Noting that TIC investors are more concerned about income than appreciation, Daneshrad adds: “The commercial market just makes much more sense today, on a risk-adjusted basis.”

Brad Umansky, vice president at the Irvine, Calif.-based brokerage Sperry Van Ness, says Starpoint is taking two leaps in arbitrage, by taking advantage of the difference in cap rates between property types and geographic locations. “When you sell multifamily at 5 percent and buy retail at 7.5 percent, that arbitrages at 1.5 points in cap rate,” he says. “This is a double case, where they're selling at 5 percent, and instead of buying retail at 6.5 percent in California, they're going to other states like Florida, where retail is selling at 7 to 7.5 caps.
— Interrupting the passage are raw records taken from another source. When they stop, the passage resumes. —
Calculated properties

Q: What does HSE06 give for Co migration by the interstitial mechanism in WSe2 (bulk 2H, charge +1, unpaired electrons: 2) (remark: this method missed its lab check)?
A: The migration barrier (within the (0 0 1) plane) is 0.60 eV.

Task: estimate the HSE06 result for Li on Ca's site in CaCu2S2 (P-3m1).
Answer: transition level above valence band (0/-1) 0.07 eV and transition level below conduction band (0/-1) 2.35 eV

- potassium erbium telluride (KErTe$_2$) [#166]: r²SCAN G-modulus 20 GPa, modulus of elasticity 50 GPa
- palladium sulfide (Pd$_3$S$_4$) [#166]: vdW-DF-cx net magnetization 0.0 μB/atom
- vanadium gallium carbide (V$_8$GaC$_4$) [#12]: r²SCAN G-modulus 88 GPa, modulus of elasticity 233 GPa
- Sc$_5$GeTe$_5$ [#12], (101) facet: r2SCAN+rVV10 specific surface energy 0.6 J m⁻²
- MgAu$_2$(SO$_4$)$_4$ [#43]: HSE06 computed min. direct gap 3.73 eV, computed band gap with SOC 3.79 eV, density ρ 4.14 g/cc, energy relative to the most stable decomposition products -1 meV per atom
- LuYO2(O2) [Cm]: HSE06 computed min. direct gap 5.93 eV, computed band gap with SOC 5.82 eV
- Zr-Mn-Fe compound Zr$_2$MnFe$_3$ [#166]: r2SCAN, harmonic softest optical mode frequency at the Γ point (r2SCAN, negative for an unstable mode) 158 cm-1, maximum Γ-point phonon frequency ω$_{max}$ (r²SCAN, no non-analytic term correction) 324 cm-1, DFT (r2SCAN) frequency of the lowest-lying period-doubling lattice mode (imaginary taken as negative) 105 cm-1, softest unstable phonon frequency calculated with the r2SCAN functional (negative, or 0 if there is none) 0 cm-1, ω$_{max}$ (r2SCAN) 324 cm-1, ⟨ω$_{ph}$⟩ (r2SCAN) 196 cm-1
- LaAsP$_4$ [#11]: r2SCAN+rVV10 density ρ 4.12 g/cc, energy relative to the most stable decomposition products 9 meV per atom, cohesive energy per atom 4.25 eV per atom
- Y$_4$TeSe$_3$ [#194]: r²SCAN E$_f$ -1.9 eV per atom
- calcium tantalum oxide (CaTa$_4$O$_{11}$) [#182], Zr$_{Ta}$: derived from HSE06, and from the study of a defect (r2SCAN, against HSE06's band edges) distance from the dopant's acceptor transition level to the nearer of the VBM and CBM 1.32 eV
- Zr$_2$ON$_2$ [#12], C$_{i}$: the study of a defect (r2SCAN, against HSE06's band edges) mid-gap defect formation energy in the most favourable chemical-potential limit 1.97 eV, interstitial E$_f$ at E$_F$ = E$_g$/2 (elemental chemical potential) 1.97 eV
- Li-Ba-Zn compound Li$_2$Ba$_2$Zn$_{15}$ [#166]: r2SCAN+rVV10 G-modulus 33 GPa, modulus of elasticity 83 GPa
- Y2Te5O13 [P-1]: HSE06 computed band-gap energy 4.4 eV
- Cs2K2TeO5 [P42/mnm]: r2SCANh V/N 20 Å³/atom; vs lab value: volume = 20.13 Å³/atom (diffraction)
- cobalt nickel silicide (Co$_7$NiSi$_{16}$) [#225], (111) facet, spin-unpolarized: r²SCAN specific surface energy 1.7 J m⁻²
- grattarolaite (Fe$_3$O$_3$(PO$_4$)) [#160]: HSE06 computed band-gap energy 3.9 eV
- Ni-diopside (CaNiSi$_2$O$_6$): r2SCAN+U+rVV10 V/N 11 Å³/atom; vs lab value: volume = 10.88 Å³/atom (diffraction)
- platinum silver silicide (Pt$_5$AgSi) [#123]: r²SCAN average energy of a set of vacancies 0.57 eV
- Zr-Ru-Al compound Zr$_2$RuAl$_3$ [#194]: r²SCAN G-modulus 93 GPa, modulus of elasticity 230 GPa
- copper mercury gallium sulfide (CuHg$_2$GaS$_4$) [#31]: r²SCAN V/N 22 Å³/atom
- titanium tantalum nitride (Ti$_7$TaN$_8$) [#225], V$_{N}$ (q = 0), in the nitrogen-rich limit: GGA-PBEsol energy of formation 2.6 eV
- scandium zirconium nitride (Sc$_5$Zr$_4$N$_{10}$) [#12], (010) facet: the study of adsorption in BEEF-vdW (on RPBE's structures) σ$_{BEEF}$-vdW(ΔE$_{ads}$(O)) 0.42 eV
- indium aluminum nitride (InAlN$_2$) [#156], (11$\bar{2}$0) facet: r²SCAN ionization potential 5.3 eV
- SiSe$_2$ (silicon(IV) selenide) [#14]: an optimally tuned hybrid (PBE-based, with a spin-orbit correction) computed lowest direct band gap minus fundamental band gap from the optimally tuned hybrid 0.17 eV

“It's harder to attract capital to markets outside California, so properties are trading at a higher return,” Umansky continues, saying the strategy fits with Starpoint's movement into the TIC market. “People who buy at 7.5 caps in Florida will get cash flow, but not as much appreciation as in California. tenant-in-common buyers want to get a check each month. They want cash,” Umansky says.